Competitive arc and key venues

Peet’s competition arc is already more substantial than a quick glance might suggest. In October 2022 she was part of the FIS Australia New Zealand Cup stop at Cardrona Alpine Resort, where official FIS coverage and results place her second in big air and first in women’s slopestyle. That matters because Cardrona is not a casual local hill in freeski terms; it is one of the Southern Hemisphere’s most important training and competition environments, and success there usually reflects real technical readiness before the northern winter begins. The next major marker came at the 2023 Canada Winter Games at Mark Arendz Provincial Ski Park at Brookvale, where she won gold in women’s big air and added bronze in women’s slopestyle for Team British Columbia. Those are exactly the kinds of results that move an athlete from promising club skier to credible national-development name.
:::::
| TASK TO CARRY OUT |
According to the given text, at which resort did the October 2022 stop of the FIS Australia New Zealand Cup that Peet took part in take place?

| DATA FOR ANALYSIS |
:::::
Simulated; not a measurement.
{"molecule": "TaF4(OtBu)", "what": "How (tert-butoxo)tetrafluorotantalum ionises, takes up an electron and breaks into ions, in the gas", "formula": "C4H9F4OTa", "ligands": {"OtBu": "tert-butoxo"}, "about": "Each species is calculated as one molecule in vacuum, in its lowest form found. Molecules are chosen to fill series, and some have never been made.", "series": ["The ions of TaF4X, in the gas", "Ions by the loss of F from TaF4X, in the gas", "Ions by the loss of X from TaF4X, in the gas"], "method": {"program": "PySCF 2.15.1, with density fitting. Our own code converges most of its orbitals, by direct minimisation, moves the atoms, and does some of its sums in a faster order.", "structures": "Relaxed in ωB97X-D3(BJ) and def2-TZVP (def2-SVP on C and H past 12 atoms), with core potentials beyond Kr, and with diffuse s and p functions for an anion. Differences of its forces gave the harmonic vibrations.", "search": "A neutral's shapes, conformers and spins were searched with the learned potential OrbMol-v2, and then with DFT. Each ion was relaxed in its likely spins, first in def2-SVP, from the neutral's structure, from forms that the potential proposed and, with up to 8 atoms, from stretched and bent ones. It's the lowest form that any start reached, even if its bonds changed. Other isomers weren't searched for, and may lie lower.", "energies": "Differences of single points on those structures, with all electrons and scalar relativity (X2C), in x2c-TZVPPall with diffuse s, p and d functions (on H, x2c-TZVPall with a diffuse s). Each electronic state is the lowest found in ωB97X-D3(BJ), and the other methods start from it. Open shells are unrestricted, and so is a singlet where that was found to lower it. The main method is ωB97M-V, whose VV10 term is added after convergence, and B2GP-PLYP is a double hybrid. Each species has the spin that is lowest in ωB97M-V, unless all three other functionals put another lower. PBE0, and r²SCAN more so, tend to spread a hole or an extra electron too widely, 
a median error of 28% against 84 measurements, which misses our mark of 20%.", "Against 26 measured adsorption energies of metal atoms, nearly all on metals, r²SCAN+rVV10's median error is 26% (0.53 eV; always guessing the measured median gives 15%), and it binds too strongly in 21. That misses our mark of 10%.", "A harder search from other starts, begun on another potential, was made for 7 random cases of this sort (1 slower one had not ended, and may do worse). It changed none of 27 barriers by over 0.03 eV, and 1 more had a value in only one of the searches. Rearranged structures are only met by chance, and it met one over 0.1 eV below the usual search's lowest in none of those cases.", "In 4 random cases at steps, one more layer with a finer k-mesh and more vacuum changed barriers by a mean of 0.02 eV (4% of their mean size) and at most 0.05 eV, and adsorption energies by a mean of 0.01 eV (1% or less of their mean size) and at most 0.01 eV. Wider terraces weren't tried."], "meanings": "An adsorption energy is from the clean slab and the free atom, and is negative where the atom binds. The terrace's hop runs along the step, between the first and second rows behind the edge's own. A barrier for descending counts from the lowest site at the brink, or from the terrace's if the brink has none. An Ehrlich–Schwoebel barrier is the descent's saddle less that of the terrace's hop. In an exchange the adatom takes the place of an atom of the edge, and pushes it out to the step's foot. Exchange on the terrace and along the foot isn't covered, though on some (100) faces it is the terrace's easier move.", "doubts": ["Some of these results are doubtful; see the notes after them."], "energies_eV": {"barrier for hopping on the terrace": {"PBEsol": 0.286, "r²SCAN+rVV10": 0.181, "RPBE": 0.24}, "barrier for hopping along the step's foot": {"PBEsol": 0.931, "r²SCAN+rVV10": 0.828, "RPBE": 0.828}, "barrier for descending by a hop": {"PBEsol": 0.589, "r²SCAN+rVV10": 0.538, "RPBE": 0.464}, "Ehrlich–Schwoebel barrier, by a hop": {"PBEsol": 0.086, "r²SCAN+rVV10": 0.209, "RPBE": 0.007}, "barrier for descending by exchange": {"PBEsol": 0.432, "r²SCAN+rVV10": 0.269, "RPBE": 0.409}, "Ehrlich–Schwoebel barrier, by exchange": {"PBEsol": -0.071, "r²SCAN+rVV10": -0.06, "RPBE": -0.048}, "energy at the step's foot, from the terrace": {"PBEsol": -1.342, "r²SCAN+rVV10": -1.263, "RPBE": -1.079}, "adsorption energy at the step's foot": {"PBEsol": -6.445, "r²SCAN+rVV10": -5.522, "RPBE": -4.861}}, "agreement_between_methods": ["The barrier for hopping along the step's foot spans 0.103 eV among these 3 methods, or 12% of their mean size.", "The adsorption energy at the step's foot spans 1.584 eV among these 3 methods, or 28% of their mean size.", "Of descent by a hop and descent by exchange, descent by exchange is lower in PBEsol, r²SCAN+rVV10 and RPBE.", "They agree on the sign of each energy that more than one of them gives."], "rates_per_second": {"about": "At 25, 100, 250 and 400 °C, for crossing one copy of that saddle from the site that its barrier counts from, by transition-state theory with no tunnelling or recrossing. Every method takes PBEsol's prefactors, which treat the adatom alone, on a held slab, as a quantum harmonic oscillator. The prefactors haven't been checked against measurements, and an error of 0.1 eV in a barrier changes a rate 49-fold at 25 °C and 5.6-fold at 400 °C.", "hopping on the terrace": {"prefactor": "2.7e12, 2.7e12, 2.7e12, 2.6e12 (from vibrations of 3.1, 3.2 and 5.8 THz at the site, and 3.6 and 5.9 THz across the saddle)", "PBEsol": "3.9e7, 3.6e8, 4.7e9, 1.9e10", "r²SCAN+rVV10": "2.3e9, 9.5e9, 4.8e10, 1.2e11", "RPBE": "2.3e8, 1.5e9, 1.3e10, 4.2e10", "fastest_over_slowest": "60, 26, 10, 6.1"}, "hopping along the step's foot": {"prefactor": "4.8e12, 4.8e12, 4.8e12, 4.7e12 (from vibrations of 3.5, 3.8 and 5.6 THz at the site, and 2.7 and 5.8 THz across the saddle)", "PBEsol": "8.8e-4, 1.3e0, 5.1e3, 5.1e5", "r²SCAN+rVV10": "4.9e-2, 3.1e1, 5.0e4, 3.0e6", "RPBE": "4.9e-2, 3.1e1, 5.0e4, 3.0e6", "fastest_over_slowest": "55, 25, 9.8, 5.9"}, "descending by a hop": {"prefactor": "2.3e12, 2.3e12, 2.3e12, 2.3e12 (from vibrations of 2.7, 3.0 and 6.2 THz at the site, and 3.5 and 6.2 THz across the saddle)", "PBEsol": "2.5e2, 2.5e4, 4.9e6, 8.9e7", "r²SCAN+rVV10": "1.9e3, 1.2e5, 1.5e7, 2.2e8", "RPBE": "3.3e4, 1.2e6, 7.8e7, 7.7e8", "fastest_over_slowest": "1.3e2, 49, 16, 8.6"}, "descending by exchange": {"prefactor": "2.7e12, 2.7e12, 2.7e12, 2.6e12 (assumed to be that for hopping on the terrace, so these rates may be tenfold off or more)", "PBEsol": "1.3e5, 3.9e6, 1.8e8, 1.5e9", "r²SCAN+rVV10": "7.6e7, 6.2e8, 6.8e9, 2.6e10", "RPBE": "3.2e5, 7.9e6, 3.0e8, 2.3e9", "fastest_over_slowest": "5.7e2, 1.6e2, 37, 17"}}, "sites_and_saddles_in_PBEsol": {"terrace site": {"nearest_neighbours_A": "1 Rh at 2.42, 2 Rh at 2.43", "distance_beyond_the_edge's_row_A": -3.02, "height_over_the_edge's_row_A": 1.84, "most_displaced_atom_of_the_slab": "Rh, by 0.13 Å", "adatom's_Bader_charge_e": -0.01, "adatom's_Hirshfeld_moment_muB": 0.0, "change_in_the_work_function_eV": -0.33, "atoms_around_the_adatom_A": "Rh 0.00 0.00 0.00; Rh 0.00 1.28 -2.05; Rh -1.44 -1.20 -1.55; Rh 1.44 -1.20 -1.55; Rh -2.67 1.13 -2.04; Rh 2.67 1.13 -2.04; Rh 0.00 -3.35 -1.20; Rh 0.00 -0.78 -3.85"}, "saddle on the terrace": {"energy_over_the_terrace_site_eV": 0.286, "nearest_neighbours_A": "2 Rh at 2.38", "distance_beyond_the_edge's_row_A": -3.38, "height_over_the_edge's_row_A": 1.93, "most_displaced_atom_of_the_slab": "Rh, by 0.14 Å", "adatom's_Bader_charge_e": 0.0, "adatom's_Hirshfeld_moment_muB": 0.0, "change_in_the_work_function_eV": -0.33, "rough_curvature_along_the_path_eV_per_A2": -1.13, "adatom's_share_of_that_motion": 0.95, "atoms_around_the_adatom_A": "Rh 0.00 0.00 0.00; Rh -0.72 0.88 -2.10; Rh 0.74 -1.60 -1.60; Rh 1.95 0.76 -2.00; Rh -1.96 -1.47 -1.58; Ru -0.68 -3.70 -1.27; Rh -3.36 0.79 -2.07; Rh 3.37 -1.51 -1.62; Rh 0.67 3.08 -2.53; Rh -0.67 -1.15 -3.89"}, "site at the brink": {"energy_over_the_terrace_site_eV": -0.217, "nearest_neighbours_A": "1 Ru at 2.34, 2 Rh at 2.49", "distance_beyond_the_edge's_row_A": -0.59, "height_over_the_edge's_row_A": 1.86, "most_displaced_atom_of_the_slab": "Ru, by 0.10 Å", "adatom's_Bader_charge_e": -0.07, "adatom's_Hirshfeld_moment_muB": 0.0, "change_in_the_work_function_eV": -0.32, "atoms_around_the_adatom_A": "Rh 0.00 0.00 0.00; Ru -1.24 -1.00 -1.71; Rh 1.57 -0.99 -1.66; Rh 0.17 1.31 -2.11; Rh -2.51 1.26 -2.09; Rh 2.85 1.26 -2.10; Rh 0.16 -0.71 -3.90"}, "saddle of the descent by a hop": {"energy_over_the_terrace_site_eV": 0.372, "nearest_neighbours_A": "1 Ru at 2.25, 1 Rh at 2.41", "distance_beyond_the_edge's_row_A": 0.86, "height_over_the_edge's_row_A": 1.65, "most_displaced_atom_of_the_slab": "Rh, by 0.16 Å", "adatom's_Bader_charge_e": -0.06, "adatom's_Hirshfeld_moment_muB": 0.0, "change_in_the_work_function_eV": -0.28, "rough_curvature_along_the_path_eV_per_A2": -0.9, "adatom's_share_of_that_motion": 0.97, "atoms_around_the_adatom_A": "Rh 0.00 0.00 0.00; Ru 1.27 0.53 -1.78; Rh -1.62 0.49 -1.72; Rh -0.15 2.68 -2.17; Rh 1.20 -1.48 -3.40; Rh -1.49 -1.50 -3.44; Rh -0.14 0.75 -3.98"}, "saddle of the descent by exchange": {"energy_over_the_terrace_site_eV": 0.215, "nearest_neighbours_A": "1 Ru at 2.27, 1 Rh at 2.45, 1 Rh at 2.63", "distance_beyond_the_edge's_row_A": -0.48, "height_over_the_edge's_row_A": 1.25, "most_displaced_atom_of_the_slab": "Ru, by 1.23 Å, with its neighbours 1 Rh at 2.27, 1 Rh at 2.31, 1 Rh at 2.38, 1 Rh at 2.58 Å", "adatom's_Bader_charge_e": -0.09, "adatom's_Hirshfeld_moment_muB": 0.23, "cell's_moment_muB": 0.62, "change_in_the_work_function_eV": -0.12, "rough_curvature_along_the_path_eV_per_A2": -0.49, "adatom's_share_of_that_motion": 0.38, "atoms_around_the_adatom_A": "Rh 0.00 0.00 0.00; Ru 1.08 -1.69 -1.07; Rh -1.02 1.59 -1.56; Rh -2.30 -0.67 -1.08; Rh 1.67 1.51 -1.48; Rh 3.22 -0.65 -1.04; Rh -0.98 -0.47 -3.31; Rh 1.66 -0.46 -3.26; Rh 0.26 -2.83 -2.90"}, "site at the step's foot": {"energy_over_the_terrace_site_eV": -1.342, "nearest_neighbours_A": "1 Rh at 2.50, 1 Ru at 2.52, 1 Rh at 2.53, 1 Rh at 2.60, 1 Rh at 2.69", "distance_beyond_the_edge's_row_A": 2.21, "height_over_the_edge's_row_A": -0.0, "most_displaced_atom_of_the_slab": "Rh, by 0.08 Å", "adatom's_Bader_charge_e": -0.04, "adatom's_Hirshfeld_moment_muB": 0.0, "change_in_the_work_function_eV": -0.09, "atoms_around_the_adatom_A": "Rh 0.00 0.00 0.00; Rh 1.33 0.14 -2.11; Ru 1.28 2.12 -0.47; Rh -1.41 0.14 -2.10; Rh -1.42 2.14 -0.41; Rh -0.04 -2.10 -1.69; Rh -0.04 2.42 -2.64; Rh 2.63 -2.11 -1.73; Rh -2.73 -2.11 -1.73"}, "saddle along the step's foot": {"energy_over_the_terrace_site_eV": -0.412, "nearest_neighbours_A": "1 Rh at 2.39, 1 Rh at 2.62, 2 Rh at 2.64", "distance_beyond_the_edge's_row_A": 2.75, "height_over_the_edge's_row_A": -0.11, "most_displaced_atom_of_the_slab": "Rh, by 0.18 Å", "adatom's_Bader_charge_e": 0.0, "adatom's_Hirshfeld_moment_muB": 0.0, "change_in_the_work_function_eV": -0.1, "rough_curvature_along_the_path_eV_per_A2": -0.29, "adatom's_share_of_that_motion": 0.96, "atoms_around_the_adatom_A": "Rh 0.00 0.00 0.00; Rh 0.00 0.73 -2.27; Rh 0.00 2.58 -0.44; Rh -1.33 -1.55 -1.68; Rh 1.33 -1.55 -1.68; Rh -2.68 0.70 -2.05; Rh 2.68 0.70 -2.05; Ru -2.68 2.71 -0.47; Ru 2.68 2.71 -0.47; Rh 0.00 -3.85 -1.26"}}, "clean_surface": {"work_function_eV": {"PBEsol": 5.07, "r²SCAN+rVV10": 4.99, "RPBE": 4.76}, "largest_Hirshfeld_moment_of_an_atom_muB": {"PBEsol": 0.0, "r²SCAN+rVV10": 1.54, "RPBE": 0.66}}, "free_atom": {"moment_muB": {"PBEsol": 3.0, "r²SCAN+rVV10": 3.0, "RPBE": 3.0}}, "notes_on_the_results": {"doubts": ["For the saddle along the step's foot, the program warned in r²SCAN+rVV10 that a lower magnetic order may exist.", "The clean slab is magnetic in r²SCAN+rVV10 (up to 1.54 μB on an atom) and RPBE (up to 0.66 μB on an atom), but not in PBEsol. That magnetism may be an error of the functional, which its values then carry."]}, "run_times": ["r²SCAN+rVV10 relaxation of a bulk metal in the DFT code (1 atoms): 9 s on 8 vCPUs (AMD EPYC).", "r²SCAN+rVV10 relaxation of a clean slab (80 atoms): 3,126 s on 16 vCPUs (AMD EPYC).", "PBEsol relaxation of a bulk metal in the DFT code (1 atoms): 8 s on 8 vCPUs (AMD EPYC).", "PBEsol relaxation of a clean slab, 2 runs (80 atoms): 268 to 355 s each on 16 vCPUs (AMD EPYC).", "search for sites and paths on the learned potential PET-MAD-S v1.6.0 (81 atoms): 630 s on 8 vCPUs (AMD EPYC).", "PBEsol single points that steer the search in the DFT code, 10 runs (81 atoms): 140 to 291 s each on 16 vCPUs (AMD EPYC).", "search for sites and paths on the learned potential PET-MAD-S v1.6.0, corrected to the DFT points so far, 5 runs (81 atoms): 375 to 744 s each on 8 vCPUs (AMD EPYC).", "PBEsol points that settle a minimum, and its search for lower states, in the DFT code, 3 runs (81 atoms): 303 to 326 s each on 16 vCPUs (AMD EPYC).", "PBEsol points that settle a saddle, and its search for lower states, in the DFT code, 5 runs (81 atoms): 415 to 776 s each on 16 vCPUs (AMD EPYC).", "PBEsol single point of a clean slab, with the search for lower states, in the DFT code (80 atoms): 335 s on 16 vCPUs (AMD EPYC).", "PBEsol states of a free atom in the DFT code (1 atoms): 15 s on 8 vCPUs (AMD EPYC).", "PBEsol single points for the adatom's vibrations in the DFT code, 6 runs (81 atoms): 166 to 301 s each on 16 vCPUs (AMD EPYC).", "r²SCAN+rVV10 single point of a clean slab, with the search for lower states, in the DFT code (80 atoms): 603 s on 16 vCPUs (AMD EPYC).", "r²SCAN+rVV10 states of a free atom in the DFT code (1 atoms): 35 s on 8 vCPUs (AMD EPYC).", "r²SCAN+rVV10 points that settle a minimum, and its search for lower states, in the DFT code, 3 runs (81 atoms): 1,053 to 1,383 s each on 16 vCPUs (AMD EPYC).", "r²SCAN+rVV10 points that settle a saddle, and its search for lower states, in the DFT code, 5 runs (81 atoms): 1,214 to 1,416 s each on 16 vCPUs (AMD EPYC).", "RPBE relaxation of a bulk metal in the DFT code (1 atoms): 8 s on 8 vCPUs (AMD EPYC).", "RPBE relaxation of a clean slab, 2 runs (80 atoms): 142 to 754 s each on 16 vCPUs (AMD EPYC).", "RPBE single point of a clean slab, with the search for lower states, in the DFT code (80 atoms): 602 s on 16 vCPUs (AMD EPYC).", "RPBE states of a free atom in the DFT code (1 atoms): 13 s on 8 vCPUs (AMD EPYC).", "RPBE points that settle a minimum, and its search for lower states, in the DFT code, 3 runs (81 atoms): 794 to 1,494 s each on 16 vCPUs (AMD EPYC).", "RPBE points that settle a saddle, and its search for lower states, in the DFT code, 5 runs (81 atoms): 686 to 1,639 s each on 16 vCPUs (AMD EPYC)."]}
:::::
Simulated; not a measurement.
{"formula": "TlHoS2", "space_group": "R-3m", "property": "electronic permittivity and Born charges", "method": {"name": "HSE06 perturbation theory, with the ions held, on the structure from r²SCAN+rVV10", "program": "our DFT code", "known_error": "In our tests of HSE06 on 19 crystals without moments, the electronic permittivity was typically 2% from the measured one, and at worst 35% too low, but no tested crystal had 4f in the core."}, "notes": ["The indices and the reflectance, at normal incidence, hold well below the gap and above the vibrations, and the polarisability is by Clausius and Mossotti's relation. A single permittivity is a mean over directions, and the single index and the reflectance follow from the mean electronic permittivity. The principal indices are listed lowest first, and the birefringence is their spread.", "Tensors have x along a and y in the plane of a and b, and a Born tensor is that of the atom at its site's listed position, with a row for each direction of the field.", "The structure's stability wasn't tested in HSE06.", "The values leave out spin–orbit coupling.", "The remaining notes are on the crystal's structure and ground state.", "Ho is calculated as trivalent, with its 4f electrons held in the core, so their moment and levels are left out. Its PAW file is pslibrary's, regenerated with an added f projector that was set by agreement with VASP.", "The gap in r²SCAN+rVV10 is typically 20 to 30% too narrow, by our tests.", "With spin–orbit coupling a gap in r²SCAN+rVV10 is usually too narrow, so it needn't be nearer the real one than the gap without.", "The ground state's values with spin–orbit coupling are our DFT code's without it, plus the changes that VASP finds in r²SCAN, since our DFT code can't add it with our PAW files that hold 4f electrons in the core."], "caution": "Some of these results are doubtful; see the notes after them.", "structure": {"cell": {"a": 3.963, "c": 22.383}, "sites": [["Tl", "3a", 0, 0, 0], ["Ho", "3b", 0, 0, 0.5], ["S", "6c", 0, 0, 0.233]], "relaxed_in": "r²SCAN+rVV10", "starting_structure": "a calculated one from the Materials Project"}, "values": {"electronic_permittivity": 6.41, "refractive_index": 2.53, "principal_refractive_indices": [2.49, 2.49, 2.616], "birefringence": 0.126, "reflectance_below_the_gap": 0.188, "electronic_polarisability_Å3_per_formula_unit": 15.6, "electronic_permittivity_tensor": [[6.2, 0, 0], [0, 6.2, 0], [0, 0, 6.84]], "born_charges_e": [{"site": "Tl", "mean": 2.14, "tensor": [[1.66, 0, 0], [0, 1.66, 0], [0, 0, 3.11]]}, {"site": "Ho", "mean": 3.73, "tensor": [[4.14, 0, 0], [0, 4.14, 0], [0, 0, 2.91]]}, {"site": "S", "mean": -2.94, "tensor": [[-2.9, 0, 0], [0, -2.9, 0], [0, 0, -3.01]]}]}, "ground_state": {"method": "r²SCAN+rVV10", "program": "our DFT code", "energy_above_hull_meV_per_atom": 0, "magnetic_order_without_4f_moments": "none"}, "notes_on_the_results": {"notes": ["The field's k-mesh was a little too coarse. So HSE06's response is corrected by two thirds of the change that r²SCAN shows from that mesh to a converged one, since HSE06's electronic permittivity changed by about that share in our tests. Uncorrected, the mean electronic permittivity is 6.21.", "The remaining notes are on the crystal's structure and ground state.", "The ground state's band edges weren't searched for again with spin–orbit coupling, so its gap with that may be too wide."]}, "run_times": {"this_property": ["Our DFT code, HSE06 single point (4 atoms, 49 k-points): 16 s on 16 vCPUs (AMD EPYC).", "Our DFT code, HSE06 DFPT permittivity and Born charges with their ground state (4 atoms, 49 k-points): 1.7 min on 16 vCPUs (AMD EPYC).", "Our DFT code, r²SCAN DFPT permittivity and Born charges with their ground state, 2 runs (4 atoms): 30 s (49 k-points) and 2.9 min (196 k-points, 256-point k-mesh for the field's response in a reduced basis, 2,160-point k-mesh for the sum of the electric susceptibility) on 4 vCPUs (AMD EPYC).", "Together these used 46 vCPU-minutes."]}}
:::::
| EXERCISE RESPONSE |
Cardrona Alpine Resort